Record checks are important tools in hiring staff who will work with vulnerable adults or children or wield great spending or data-access powers, she said.

But in some cases, she said, government conducts ongoing or multiple criminal record checks on the same employee, adding that shouldn't happen without a justifiable reason.

Denham also wants the province to report publicly on its use of record checks.

B.C. Civil Liberties Association executive director David Eby said the problem is not just criminal record checks but broader police information checks that also pull in data recorded in the PRIME-BC police database.

Most of the B.C. population is in PRIME – often as witnesses, 911 callers or other contacts in a police investigation – and some are recorded as having had "adverse contact" with police.

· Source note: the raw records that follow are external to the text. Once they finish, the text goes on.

Relaxed structures from a DFT study of the asymmetric 94° grain boundary (-1 -2 1)/(-3 -2 5) in FeB-type TiSi

They can include metastable forms and reference structures, such as a clean host or a free molecule. Learned potentials proposed many of the starting structures, and made any amorphous part.

A form of the boundary (158 Si and 158 Ti atoms), relaxed in r2SCAN:
316
Lattice="8.9674 0 -0.0032 3.9133 16.0695 0.0048 2.5677 1.2528 32.6785" pbc="T T T"
Si 5.471 14.801 0.14
Si 3.528 6.749 0.182
Ti 2.549 4.174 0.348
Si 7.575 6.399 0.335
Ti 4.478 12.21 0.303
Si 9.534 14.428 0.297
Ti 0.852 1.139 0.748
Ti 2.8 9.16 0.726
Ti 7.304 10.739 0.871
Ti 5.358 2.682 0.955
Si 9.545 5.493 1.335
Si 11.479 13.518 1.322
Ti 7.576 15.737 1.304
Ti 5.606 7.678 1.353
Si 6.587 13.138 1.44
Si 4.654 5.088 1.534
Si 7.76 2.579 1.847
Si 9.704 10.596 1.793
Si 4.809 10.232 1.922
Si 2.866 2.192 1.982
Ti 8.727 8.017 1.957
Ti 10.675 16.042 1.986
Ti 8.998 12.994 2.359
Ti 7.06 4.977 2.477
Ti 2.604 6.514 2.548
Ti 4.522 14.571 2.533
Ti 9.911 3.559 2.943
Ti 11.814 11.538 2.915
Si 4.784 1.235 3.02
Si 6.755 9.309 2.955
Si 8.861 0.905 3.109
Si 10.827 8.907 3.087
Si 6.95 14.442 3.386
Si 4.981 6.334 3.55
Si 9.124 6.066 3.603
Ti 5.934 11.834 3.592
Si 10.966 14.059 3.613
Ti 4.034 3.793 3.705
Ti 4.277 8.758 3.955
Ti 2.273 0.764 4.057
Ti 8.764 10.319 4.191
Ti 6.777 2.27 4.282
Ti 7.084 7.305 4.565
Si 3.933 13.171 4.62
Si 2.108 5.169 4.72
Si 8.039 12.77 4.707
Ti 8.992 15.334 4.706
Si 9.291 2.295 4.978
Si 6.141 4.673 4.988
Si 11.237 10.22 4.972
Si 6.217 9.766 5.225
Si 4.254 1.786 5.261
Ti 10.272 7.641 5.302
Ti 12.056 15.742 5.26
Ti 8.643 4.779 5.707
Ti 5.935 14.34 5.654
Ti 10.447 12.616 5.759
Ti 4.162 6.093 6.068
Ti 4.277 11.184 6.176
Si 8.163 8.86 6.285
Ti 2.301 3.201 6.393
Si 3.491 8.536 6.401
Si 1.208 0.731 6.563
Si 6.11 0.795 6.569
Ti 7.321 11.402 6.747
Si 6.645 6.239 6.808
Si 8.186 13.908 6.797
Ti 7.934 2.471 6.976
Si 12.664 13.837 6.976
Ti 5.128 3.226 7.127
Si 10.63 5.696 7.091
Ti 3.651 0.344 7.247
Ti 10.287 9.866 7.157
Ti 5.83 8.6 7.759
Ti 10.327 14.55 7.924
Si 12.107 16.228 7.916
Si 9.348 11.98 8.073
Ti 8.764 7.079 8.174
Ti 5.992 13.678 8.256
Si 3.58 4.834 8.382
Si 3.475 9.795 8.394
Si 5.398 11.172 8.415
Si 8.692 4.498 8.478
Si 8.156 9.605 8.573
Ti 2.951 7.331 8.735
Ti 11.865 12.182 8.675
Si 2.952 2.526 8.951
Ti 9.321 2.089 9.14
Si 6.731 3.195 9.088
Ti 6.033 5.646 9.131
Si 5.912 16.175 9.136
Si 8.172 15.044 9.287
Ti 6.254 0.785 9.581
Ti 7.373 11.614 9.942
Ti 10.339 9.909 9.983
Ti 12.95 14.973 10.035
Si 5.099 7.731 10.22
Si 9.802 12.504 10.243
Si 4.871 12.616 10.209
Ti 10.575 4.785 10.263
Si 8.108 5.982 10.541
Si 10.007 7.382 10.472
Ti 4.689 3.249 10.664
Si 3.961 5.694 10.749
Ti 4.505 10.156 10.688
Ti 7.51 8.5 10.778
Si 8.277 1.047 11.21
Si 4.243 0.759 11.256
Ti 7.759 3.563 11.34
Ti 1.798 1.8 11.472
Si 6.244 15.331 11.471
Ti 8.732 14.335 11.573
Ti 11.817 12.665 11.697
Si 11.085 15.109 11.73
Ti 3.055 7.719 12.059
Si 6.605 10.531 12.081
Ti 6.097 6.049 12.237
Si 9.526 8.861 12.333
Si 11.473 10.216 12.272
Ti 5.975 13.001 12.37
Si 5.465 8.496 12.542
Ti 8.988 11.386 12.489
Si 9.881 3.922 12.675
Si 5.761 3.609 12.943
Ti 9.193 6.391 12.886
Ti 6.275 1.111 12.953
Si 3.802 2.262 13.074
Ti 3.276 4.764 13.082
Ti 13.227 15.515 13.194
Si 8.718 1.926 13.35
Ti 4.537 10.561 13.825
Si 8.047 13.386 13.772
Ti 7.394 15.876 13.771
Si 12.95 13.066 13.936
Ti 7.577 8.913 13.997
Si 10.992 11.721 14.066
Ti 10.452 14.227 14.101
Si 11.302 6.816 14.349
Si 6.935 11.364 14.292
Ti 7.776 3.988 14.49
Si 7.226 6.477 14.559
Ti 10.648 9.268 14.64
Ti 1.853 2.314 14.75
Si 5.268 5.13 14.692
Ti 4.727 7.625 14.824
Si 10.186 4.794 14.892
Si 9.485 16.275 15.249
Ti 4.938 2.673 15.37
Ti 5.985 13.438 15.497
Si 5.444 15.939 15.461
Ti 7.992 1.009 15.634
Ti 9.037 11.799 15.712
Si 12.455 14.597 15.665
Si 8.39 14.267 15.912
Ti 9.24 6.85 16.124
Si 3.795 9.681 16.087
Ti 3.312 5.186 16.34
Si 8.691 9.348 16.299
Ti 12.125 12.149 16.339
Si 6.746 7.986 16.38
Si 11.642 7.654 16.592
Ti 6.197 10.485 16.555
Si 7.047 3.068 16.767
Si 2.982 2.738 17.014
Ti 6.399 5.535 16.967
Ti 7.445 16.326 17.045
Si 9.993 1.396 17.217
Ti 9.452 3.897 17.182
Ti 10.498 14.662 17.309
Si 5.952 1.06 17.43
Si 5.251 12.541 17.787
Ti 10.71 9.71 17.855
Ti 13.584 15.021 17.929
Ti 4.789 8.066 18.039
Si 10.169 12.204 17.987
Si 8.21 10.858 18.12
Ti 7.661 13.347 18.189
Si 4.135 10.519 18.33
Si 8.502 5.971 18.387
Ti 4.985 3.108 18.578
Si 4.445 5.614 18.613
Si 2.487 4.269 18.743
Ti 7.86 8.422 18.682
Ti 8.043 1.458 18.908
Si 7.39 3.949 18.907
Ti 10.9 6.774 18.854
Si 6.719 15.409 19.328
Ti 2.21 1.82 19.485
Ti 12.161 12.57 19.597
Si 11.635 15.073 19.605
Si 9.676 13.725 19.736
Ti 9.162 16.224 19.726
Ti 6.244 10.943 19.793
Si 5.556 13.413 20.004
Si 9.972 8.839 20.137
Ti 6.449 5.949 20.19
Ti 9.462 4.334 20.309
Si 5.911 8.474 20.346
Si 3.963 7.119 20.407
Ti 9.34 11.286 20.442
Si 8.832 6.804 20.598
Ti 12.382 9.616 20.62
Si 4.352 2.226 20.949
Ti 3.62 4.67 20.982
Ti 6.705 3 21.106
Si 9.193 2.004 21.208
Ti 13.639 15.535 21.207
Ti 7.678 13.772 21.339
Si 11.194 16.576 21.423
Si 7.159 16.287 21.469
Ti 7.926 8.835 21.901
Si 11.476 11.641 21.93
Ti 10.932 7.179 21.991
Ti 10.748 14.086 22.015
Si 7.328 11.353 22.138
Si 5.43 9.953 22.207
Si 5.635 4.831 22.436
Ti 4.862 12.55 22.416
Si 10.565 4.719 22.47
Si 10.338 9.603 22.459
Ti 2.487 2.361 22.644
Ti 8.064 5.721 22.737
Ti 5.098 7.426 22.696
Ti 9.183 16.55 23.098
Si 7.265 2.291 23.391
Si 9.525 1.16 23.543
Ti 9.404 11.689 23.547
Ti 6.116 15.246 23.539
Si 8.706 14.14 23.591
Si 12.485 14.809 23.728
Ti 12.486 10.004 23.944
Ti 3.572 5.153 24.004
Si 7.281 7.73 24.105
Si 6.745 12.837 24.201
Si 10.039 6.163 24.263
Si 11.962 7.54 24.285
Si 11.856 12.501 24.297
Ti 9.445 3.657 24.423
Ti 6.673 10.256 24.505
Si 6.089 5.355 24.606
Si 3.33 1.107 24.763
Ti 5.11 2.784 24.755
Ti 9.607 8.735 24.92
Ti 11.786 16.991 25.432
Ti 5.15 7.469 25.522
Si 4.807 11.639 25.588
Ti 10.309 14.109 25.552
Si 2.772 3.498 25.703
Ti 7.503 14.864 25.703
Si 7.251 3.427 25.882
Ti 8.116 5.933 25.932
Si 8.792 11.096 25.871
Si 9.326 16.539 26.11
Si 14.229 16.603 26.116
Si 11.946 8.799 26.278
Ti 13.136 14.134 26.286
Si 7.274 8.475 26.394
Ti 11.16 6.151 26.503
Ti 11.275 11.242 26.611
Ti 4.99 4.719 26.92
Ti 9.502 2.995 27.025
Ti 6.794 12.556 26.972
Ti 3.381 1.593 27.419
Ti 5.165 9.694 27.377
Si 11.183 15.549 27.418
Si 9.22 7.569 27.454
Si 4.2 7.115 27.707
Si 9.296 12.661 27.691
Si 6.146 15.04 27.701
Ti 6.445 2.001 27.972
Si 7.397 4.564 27.972
Si 13.329 12.166 27.959
Si 11.504 4.164 28.059
Ti 8.353 10.03 28.114
Ti 8.66 15.065 28.397
Ti 6.673 7.016 28.488
Ti 13.164 16.571 28.622
Ti 11.16 8.577 28.724
Ti 11.403 13.542 28.974
Si 4.471 3.276 29.066
Ti 9.503 5.501 29.087
Si 10.456 11.001 29.129
Si 6.313 11.268 29.076
Si 8.487 2.893 29.293
Si 4.61 8.428 29.592
Si 6.575 16.429 29.57
Si 8.681 8.026 29.723
Ti 5.526 13.776 29.736
Si 10.653 16.1 29.659
Ti 3.622 5.797 29.763
Ti 10.914 2.764 30.146
Ti 12.833 10.821 30.131
Ti 8.377 12.358 30.202
Ti 6.439 4.341 30.32
Ti 4.762 1.293 30.693
Ti 6.71 9.318 30.722
Si 12.571 15.143 30.697
Si 10.628 7.103 30.757
Si 7.677 14.756 30.832
Si 5.733 6.738 30.885
Si 10.783 12.247 31.144
Si 8.85 4.197 31.239
Ti 9.831 9.657 31.326
Si 5.892 11.842 31.344
Ti 7.861 1.598 31.374
Si 3.958 3.817 31.357
Ti 10.079 14.653 31.724
Ti 8.133 6.596 31.808
Ti 14.585 16.196 31.931
Ti 12.637 8.174 31.953
Si 7.862 10.936 32.344
Ti 12.888 13.161 32.331
Si 5.903 2.907 32.382
Ti 10.959 5.125 32.376
Si 9.966 2.534 32.539
Si 11.909 10.586 32.496

A form of the boundary (158 Si and 158 Ti atoms), relaxed in r2SCAN:
316
Lattice="8.9674 0 -0.0084 3.9133 16.0695 -0.0005 -4.1243 -5.3655 32.691" pbc="T T T"
Ti 7.701 4.774 0.111
Ti 9.684 12.861 0.066
Ti 6.026 1.748 0.513
Si 2.932 7.56 0.504
Ti 7.985 9.808 0.498
Si 4.891 15.625 0.521
Si 6.989 7.192 0.654
Si 8.965 15.257 0.663
Si 1.141 4.637 1.01
Si 3.121 12.726 0.967
Si 5.208 4.274 1.149
Ti 11.1 10.115 1.129
Si 7.192 12.363 1.11
Ti 9.135 2.059 1.167
Ti 9.393 7.05 1.547
Ti 11.37 15.119 1.582
Ti 3 0.605 1.745
Ti 4.934 8.629 1.713
Si 9.142 11.433 2.13
Ti 5.232 13.658 2.134
Si 7.165 3.333 2.199
Ti 3.234 5.574 2.154
Si 2.269 2.992 2.338
Si 4.228 11.05 2.257
Si 7.332 8.477 2.616
Si 5.421 0.482 2.67
Si 2.426 8.115 2.749
Si 0.493 0.105 2.824
Ti 6.337 5.886 2.788
Ti 8.352 13.964 2.794
Ti 6.647 10.897 3.131
Ti 4.677 2.885 3.245
Ti 9.18 4.386 3.405
Ti 11.143 12.499 3.359
Ti 9.435 9.424 3.724
Si 4.365 7.189 3.781
Si 6.375 15.26 3.817
Ti 7.518 1.407 3.936
Si 8.434 6.776 3.912
Si 10.45 14.924 4.005
Si 4.602 12.361 4.194
Si 2.591 4.288 4.346
Ti 3.558 9.729 4.379
Si 8.623 11.966 4.393
Ti 1.649 1.732 4.509
Si 6.724 3.956 4.455
Ti 1.873 6.669 4.805
Ti 3.857 14.755 4.944
Ti 6.359 8.211 4.996
Ti 4.473 0.27 5.051
Ti 4.712 5.231 5.425
Si 5.679 10.637 5.44
Si 10.549 11.042 5.401
Ti 6.68 13.279 5.449
Si 3.79 2.711 5.629
Si 8.668 3.042 5.617
Si 8.805 8.092 5.788
Si 3.81 7.687 6.046
Ti 9.761 13.584 6.04
Si 2.005 -0.227 6.07
Si 6.811 0.041 6.151
Ti 7.844 5.54 6.157
Ti 6.199 2.562 6.475
Ti 8.067 10.507 6.481
Ti 3.617 12.091 6.452
Ti 1.743 4.009 6.913
Ti 1.818 9.06 6.947
Si 5.745 6.841 7.118
Si 3.962 -1.098 7.231
Si 1.021 6.458 7.247
Ti -0.025 0.979 7.267
Ti 4.871 9.38 7.537
Si 5.908 11.762 7.466
Si 11.785 14.401 7.525
Ti 3.22 1.468 7.659
Si 4.31 3.974 7.689
Si 10.34 11.683 7.719
Ti 5.352 14.152 7.838
Si 8.099 3.568 7.988
Ti 7.834 7.882 7.995
Ti 8.067 12.731 8.246
Ti 3.362 6.476 8.507
Si 6.869 10.055 8.88
Ti 5.995 -0.364 8.955
Ti 6.301 5.152 9.009
Si 3.572 12.178 9.027
Si 1.644 0.27 9.18
Ti 5.984 2.419 9.218
Si 1.106 2.712 9.209
Si 9.993 7.791 9.221
Si 2.875 9.264 9.158
Si 5.633 7.675 9.389
Ti 9.302 10.218 9.494
Ti 9.357 5.329 9.566
Si 8.199 1.043 9.914
Si 5.761 12.624 9.892
Ti -0.012 -1.363 9.953
Si 3.997 1.1 10
Ti 3.403 3.705 9.994
Ti 3.397 -1.374 10.345
Ti 4.805 9.853 10.648
Si 8.161 12.268 10.601
Ti 10.501 13.193 10.602
Ti 7.842 7.935 10.804
Si 2.425 10.842 10.893
Si 2.512 5.86 11.033
Si 7.157 10.297 11.249
Ti 7.988 3.099 11.283
Si 5.537 4.047 11.319
Si 7.413 5.526 11.335
Ti 1.808 1.286 11.493
Ti 1.97 8.341 11.509
Si 1.391 3.825 11.627
Ti 4.921 6.584 11.598
Si 5.616 -0.761 11.728
Si 1.546 -1.191 12.16
Ti 5.067 1.708 12.159
Si 3.593 13.412 12.234
Ti -0.919 -0.064 12.333
Ti 6.189 12.408 12.375
Ti 9.289 10.795 12.48
Si 8.565 13.302 12.616
Ti 0.474 5.85 12.925
Si 4.056 8.667 12.865
Ti 3.51 4.186 13.082
Si 8.914 8.335 13.104
Si 6.948 6.969 13.178
Ti 3.359 11.099 13.181
Si 2.883 6.636 13.366
Ti 6.407 9.447 13.425
Si 7.198 2.063 13.516
Ti 3.608 -0.742 13.686
Si 3.063 1.748 13.725
Ti 6.565 4.526 13.742
Si 1.105 0.365 13.907
Ti 0.617 2.896 13.944
Ti 10.646 13.653 13.98
Si 6.03 0.035 14.056
Ti 0.81 -2.111 14.583
Si 5.435 11.49 14.578
Ti 1.955 8.683 14.657
Si 10.361 11.194 14.745
Ti 4.982 7.033 14.843
Si 8.429 9.831 14.908
Ti 7.844 12.325 14.883
Si 4.33 9.475 15.128
Si 8.671 4.937 15.217
Ti 5.12 2.103 15.278
Si 4.599 4.6 15.43
Ti -0.851 0.432 15.531
Si 2.631 3.259 15.529
Ti 8.061 7.385 15.49
Si 7.529 2.917 15.741
Ti 2.111 5.751 15.671
Si 2.932 -1.675 15.975
Ti 2.28 0.801 16.146
Si -1.107 -2.017 16.242
Ti 3.388 11.558 16.314
Ti 5.338 -0.848 16.374
Si 9.833 12.727 16.446
Ti 6.446 9.91 16.543
Si 5.794 12.385 16.714
Si 1.197 7.793 16.947
Ti 6.615 4.959 17.017
Ti 0.665 3.325 17.198
Si 6.095 7.451 17.159
Ti 9.577 10.278 17.157
Si 4.127 6.11 17.258
Ti 3.606 8.607 17.41
Si 0.055 5.773 17.471
Si 4.396 1.236 17.56
Ti 0.882 -1.614 17.806
Si 0.296 0.879 17.78
Ti 3.744 3.677 17.845
Si -1.635 -0.484 17.944
Ti 6.771 2.028 18.032
Si 3.291 -0.779 18.11
Ti 7.916 12.821 18.105
Si 2.696 10.675 18.632
Ti -1.92 -2.943 18.708
Ti 8.109 7.814 18.745
Si 7.621 10.346 18.781
Ti 2.161 6.184 18.947
Si 5.662 8.962 18.963
Ti 5.118 11.453 19.002
Si 1.528 8.648 19.172
Ti 2.319 1.264 19.263
Si 5.843 4.074 19.322
Ti 5.367 -0.389 19.507
Si 1.778 3.741 19.51
Si -0.189 2.375 19.584
Ti 5.216 6.525 19.606
Si 4.67 2.043 19.823
Ti 8.252 4.86 19.763
Si 0.161 -2.592 20.072
Ti -0.563 -0.084 20.208
Ti 2.537 -1.697 20.313
Ti 9.645 10.774 20.355
Si 5.133 -2.701 20.454
Ti 3.659 9.003 20.53
Si 7.18 11.901 20.529
Si 3.11 11.472 20.96
Ti 3.805 4.127 21.09
Si 7.335 6.885 21.061
Ti 6.756 2.369 21.18
Ti 6.918 9.425 21.195
Si 1.569 0.413 21.439
Si 1.312 5.185 21.353
Si 3.189 6.664 21.369
Ti 0.738 7.611 21.405
Si 6.214 4.85 21.655
Si 6.301 -0.131 21.795
Ti 0.884 2.776 21.884
Ti 3.921 0.857 22.04
Ti -1.775 -2.483 22.086
Si 0.565 -1.557 22.087
Ti 5.329 12.084 22.344
Ti 5.323 7.005 22.694
Si 4.729 9.61 22.688
Ti 8.738 12.074 22.735
Si 2.965 -1.914 22.797
Si 0.527 9.668 22.774
Ti -0.632 5.381 23.122
Ti -0.576 0.493 23.194
Si 3.093 3.035 23.299
Si 5.851 1.446 23.53
Si -1.267 2.92 23.467
Si 7.62 7.999 23.479
Ti 2.742 8.291 23.471
Si 7.082 10.441 23.508
Si 5.154 -1.467 23.661
Ti 2.424 5.559 23.679
Ti 2.731 11.075 23.734
Si 1.857 0.655 23.808
Ti 5.364 4.234 24.181
Ti 0.659 -2.02 24.442
Ti 0.892 2.829 24.693
Si 0.627 7.142 24.7
Ti 3.373 -3.442 24.85
Si -1.614 -0.973 24.969
Si 4.416 6.736 24.999
Ti 5.506 9.242 25.029
Si -3.059 -3.691 25.163
Si 2.818 -1.052 25.223
Ti 3.855 1.331 25.151
Si 7.705 4.253 25.442
Ti 8.751 9.732 25.421
Si 4.764 11.809 25.457
Si 2.981 3.87 25.57
Ti 6.908 1.65 25.741
Ti 6.982 6.702 25.776
Ti 5.109 -1.381 26.236
Ti 0.659 0.203 26.207
Ti 2.527 8.148 26.214
Ti 0.882 5.17 26.531
Si 1.915 10.67 26.538
Ti -1.035 -2.873 26.648
Si 4.916 3.023 26.642
Si 6.721 10.938 26.619
Si -0.079 2.618 26.9
Si 0.058 7.668 27.071
Si 4.935 7.999 27.059
Ti 2.046 -2.568 27.239
Si 3.046 0.073 27.248
Si -1.823 -0.331 27.287
Ti 4.014 5.479 27.264
Ti 4.253 10.44 27.638
Ti 4.869 -4.044 27.744
Ti 2.367 2.5 27.692
Ti 6.853 4.041 27.884
Si 2.002 6.755 28.233
Ti 7.076 8.978 28.179
Si 0.103 -1.255 28.295
Ti 5.168 0.982 28.309
Si 6.135 6.422 28.342
Si 4.124 -1.651 28.494
Si -1.724 -4.213 28.683
Si 0.292 3.935 28.776
Ti 1.208 9.303 28.752
Si 2.35 -4.55 28.872
Si 4.361 3.521 28.907
Ti -0.709 1.286 28.964
Ti -2.417 -1.788 29.329
Ti -0.455 6.325 29.284
Ti 4.049 7.825 29.443
Ti 2.079 -0.186 29.557
Ti 0.374 -3.253 29.894
Si 6.3 2.595 29.94
Ti 2.389 4.824 29.901
Si 8.233 10.605 29.865
Si 3.305 10.229 30.018
Si 1.394 2.234 30.072
Si 6.457 7.718 30.35
Si 4.498 -0.34 30.431
Ti 5.492 5.136 30.534
Si 1.561 7.377 30.49
Ti 3.494 -2.948 30.555
Si -0.416 -0.723 30.558
Ti 5.726 10.106 30.944
Ti 3.792 2.081 30.975
Ti -2.644 -4.409 31.106
Ti -0.667 3.66 31.141
Si 3.518 6.436 31.539
Ti -0.41 8.652 31.521
Si 1.534 -1.653 31.579
Ti -2.374 0.595 31.56
Si 5.605 -2.016 31.721
Si 7.584 6.073 31.678
Si -0.239 -4.546 32.026
Si 1.737 3.518 32.035
Si 3.834 -4.915 32.168
Ti 0.741 0.903 32.191
Si 5.794 3.151 32.184
Ti 2.7 8.963 32.175
Ti -0.958 -2.15 32.622
Ti 1.025 5.936 32.577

That designation can spell rejection for a job applicant or prospective tenant who agrees to a request for a police information search, Eby said.

"It's completely at the discretion of the police and it's incredibly overused," Eby said of the "adverse contact" designation in the database.

The box can be checked for someone who was insistent on their rights in dealing with police, he said, or even in cases where someone attempts suicide and their family or friends call police.

"This database was never meant to be used to prevent people from getting apartments or job opportunities," Eby said. "But it's become a database for employers, landlords and schools. It's got this creeping functionality to it that needs to be reined in."

The over-reliance on checks is also unfortunate in cases where people who do have a criminal past are now trying to change their path, he added.

"Often people have stopped using drugs and are trying to clean up their lives and get back to work," he said. "They're being frustrated by this."

Denham's report said adverse contact designations are not court-tested and the use of police information checks by employers is much more privacy invasive and difficult to justify in comparison to criminal record checks.

She recommended B.C. public agencies not use police information checks.